Two of the large private fusion companies are designing and building compact tokamaks with confinement magnets using high temperature superconductors (HTS) which would be improvements on the mainstream fusion technology of conventional tokamaks.
Commonwealth Fusion Systems (CFS) is the largest private fusion company with $2+ billion funding and 300+ employees, is building a compact tokamak using HTS. Their approach benefits from the experience of mainstream fusion, adding innovations which could well solve many of the difficulties.
The design is described in the paper: ARC: A compact, high-field, fusion nuclear science facility and demonstration power plant with demountable magnets. The ARC reactor will be a tokamak reactor and produce about 200 MW of electricity. The machine will have rare earth barium copper oxide (REBCO) superconducting toroidal field coils, which have joints to enable disassembly. ARC will be about half the physical size of ITER but with comparable fusion power. A further innovation of ARC compared to ITER, is the breeder blanket which will be outside the vacuum vessel. This fully liquid blanket is a molten salt where the liquid is a continuously recycled, offering significant improvement on the tritium breeder ratio compared to other designs. Figure 3 shows the ARC design.
Figure 3. The Affordable, Robust, Compact (ARC) reactor.
The scientist involved have some very convincing graphics to make the case for their tokamak design. Figure 4 illustrates the unrealistic size of the EU-DEMO mainstream tokamak power plant which would produce 500 MW of electricity compared with the CFS ARC which would produce 200 MW.
Figure 4. The CFS, High-Field Path to fusion energy, from presentation of J. V. Minervini.
The joints in the magnet allow a vastly easier maintenance and component replacement regime compared to the EU-DEMO plans. This innovation, combined with the smaller size could enable a much faster and less costly development cycle. Figure 5 dramatically illustrates the massive maintenance problem for EU-DEMO compared to the vastly simpler, and more realistic, maintenance approach enabled with the dis-mountable magnet joints.

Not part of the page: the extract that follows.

Simulation summary

We ran r²SCAN on CrIr₂ (Pnma) and found that its ⟨q_Bader⟩(Cr) is 1.01 e and its ⟨q_Bader⟩(Ir) is -0.50 e. When Sr₃Rh₂Cu (R-3c) is calculated with r²SCAN, the real part of the dielectric function at 633 nm is 0.22 and the imaginary relative permittivity (2nk) at 633 nm is 11. When MgMnRh₂C (P4/mmm) is calculated with r²SCAN, the V/N is 13 Å^3/atom. When Ba2RuRhSi2 (P-4m2) is calculated with r2SCAN+rVV10, the CIE L* is 62, the a* (CIELAB colour) is 6, the CIE 1976 b* coordinate is -12 and the CIELAB chroma C* is 13. When C19H30I2N5Rh (P1) is calculated with HSE06, the calculated lowest direct bandgap is 4.38 eV, the calculated band gap in the presence of spin-orbit coupling is 4.15 eV and the calculated direct gap Eg,dir with spin-orbit coupling included is 4.15 eV. When Cr₂Pd₉Pt (P4/mmm) is calculated with r2SCAN+SOC, the magnetocrystalline anisotropy coefficient is -0.62 MJ/m³ and the magnetocrystalline anisotropy energy is -0.34 meV per magnetic atom. When ErPdSn (Pnma) is calculated with r²SCAN, the heat of formation is -1.0 eV per atom. We ran r²SCAN on TiCo₂Al₃ (P4/mmm) and found that its interband part of Im ε(ω) at a photon energy of 0.5 eV is 62, its interband part of Im ε(ω) at a photon energy of 0.75 eV is 41, its interband part of Im ε(ω) at a photon energy of 1 eV is 31, its interband part of Im ε(ω) at a photon energy of 1.25 eV is 23, its interband part of Im ε(ω) at a photon energy of 1.5 eV is 21 and its interband part of Im ε(ω) at a photon energy of 2 eV is 16. When Rh2SnAs (P21/m) is calculated with r²SCAN, the Fermi-level density of states g(EF) in the presence of SOC is 0.18 per eV per atom. When La₂CuAg (Pmc2₁) is calculated with r²SCAN, the heat of formation is -0.2 eV per atom. We ran r²SCAN on Li₅CuS₃ (C2/c) and found that its r2SCAN band gap before spin-orbit correction is 2.57 eV. We ran r2SCAN+U on Sr2Mn(OH)6 (P21/c) and found that its total magnetic moment per atom is 0.0 μB/atom. When Mg₅Cu₄Ag (P4/mmm) is calculated with r²SCAN, the CIE L* is 92, the a* (CIELAB colour) is -4, the CIE 1976 b* coordinate is 0.00 and the CIELAB chroma C* is 4. We ran r²SCAN on Np2NCl3 (C2/m) and found that its calculated lowest direct bandgap is 0.78 eV and its calculated band gap in the presence of spin-orbit coupling is 0.61 eV. We ran r²SCAN on Rh (Cmcm) and found that its CIE L* is 90, its a* (CIELAB colour) is 0.00, its CIE 1976 b* coordinate is 1 and its CIELAB chroma C* is 1. We ran r2SCAN+rVV10 on K2ScCrSe4 (P2/m) and found that its V/N is 24 Å^3/atom. We ran r²SCAN on Rh₄PdPt₄ (I4/mmm) and found that its rhodium site moment is 0.98 μB, its palladium site moment is 0.43 μB and its platinum site moment is 0.37 μB. We ran r2SCAN+rVV10 on Y₄SbP₂ (Cmcm) and found that its first-neighbor distance r(Y–P) is 2.71 angstrom and its first-neighbor distance r(Y–Sb) is 3.04 angstrom. When C₂₁H₂₅NO₆ (P1) is calculated with r2SCAN+rVV10, the C 2p orbital occupancy per atom is 2.8, the occupied C 2p band centre relative to the VBM is -4.45 eV, the H 1s orbital occupancy per atom is 0.7, the occupied H 1s band centre relative to the VBM is -5.13 eV, the O 2p orbital occupancy per atom is 4.4 and the occupied O 2p band centre relative to the VBM is -3.64 eV. When Pb3TiO6 (Cmc21) is calculated with GW (G0W0 from r2SCAN), the calculated electronic band gap is 2.2 eV. We ran r2SCAN+rVV10 on BaCaCdCl₆ (P-31c) and found that its energy separation between the two highest valence bands is 0.00 eV. We ran r2SCAN+rVV10 on Sr₄Sb₂O (P2₁/m) and found that its energy separation between the two highest valence bands is 0.13 eV. We ran r²SCAN on ZrCo₆Zn₅ (Cmmm) and found that its total magnetic moment per atom is 0.0 μB/atom. We ran r²SCAN on RbBO2 (R-3c) and found that its Vzz(Rb) is -1.22 ×10²¹ V/m², its EFG asymmetry (Rb) is 0.99, its magnitude of the Rb quadrupole coupling constant is 3.93 MHz, its frequency of the uppermost Rb NQR line is 2.26 MHz, its Vzz(B) is 2.44 ×10²¹ V/m² and its EFG asymmetry (B) is 0.77. We ran r²SCAN on Ag₃Zn (I4/mmm) and found that its Ag 4d projected DOS at the Fermi level (states/eV per Ag atom) is 0.040 and its Zn 3d projected DOS at the Fermi level (states/eV per Zn atom) is 0.004. When CeAuI5 (C2/c) is calculated with r2SCAN+rVV10, the V/N is 42 Å^3/atom. When ordered W₀.₅Mo₀.₅B (I-4m2) is calculated with r²SCAN, the shear modulus of elasticity is 218 GPa, the Young's modulus of elasticity is 540 GPa, the Poisson's ratio σ is 0.24, the calculated density is 12.1 g/cm³, the B is 342 GPa and the universal anisotropy factor AU is 0.10. When Rb2Au3Tl (Pmma) is calculated with r²SCAN, the ⟨q_Bader⟩(Rb) is 0.77 e, the ⟨q_Bader⟩(Au) is -0.50 e and the ⟨q_Bader⟩(Tl) is -0.05 e. We ran r2SCAN+rVV10 on RbScSiSe₄ (P2₁/m) and found that its electron DOS mass mde is 1.8 mₑ, its 300 K effective density of conduction-band states NC is 6e+19 cm^-3, its spacing of the two lowest CBs is 0.24 eV, its effective hole mass is 1.0 mₑ, its mh* (DOS) is 3.4 mₑ and its effective DOS Nv (T = 300 K) is 1.5e+20 cm^-3. We ran r2SCAN+rVV10 on C₁₃H₁₅N₃O₂S (P-1) and found that its energy above the hull (EAH) is 246 meV/atom, its cohesive energy of the solid is 4.77 eV per atom and its calculated density is 1.46 g/cm³. We ran HSE06 on Ge₇F₁₆ (Cc) and found that its calculated lowest direct bandgap is 5.81 eV and its calculated band gap in the presence of spin-orbit coupling is 5.78 eV. We ran r²SCAN on GdAsO₃ (P2₁/c) and found that its depth of the opposite-spin VBM below the overall VBM is 0.05 eV and its E_CBM(opposite spin) − E_CBM is 0.21 eV.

Figure 5. Illustration of the vastly more realistic maintenance scheme of ARC compared to the mainstream fusion tokamak designs, from Greenwald et al., The High-Field Path to Practical Fusion Energy
CFS reports plans for a first smaller reactor, SPARC, operational in 2025 and the full ARC in the early 2030s. The use of D-T fuel means that ARC will have initial tritium supply problems, as all other fusion reactors operating after 2030, although this is denied in the CFS publicity.
Energy Singularity is the second private company planning to build a compact tokamak. The company is based in China and was formed in 2021. It has declared funding of $112 million in 2023 and 80 employees.
Beyond the use of REBCO superconductor the website gives few technical details.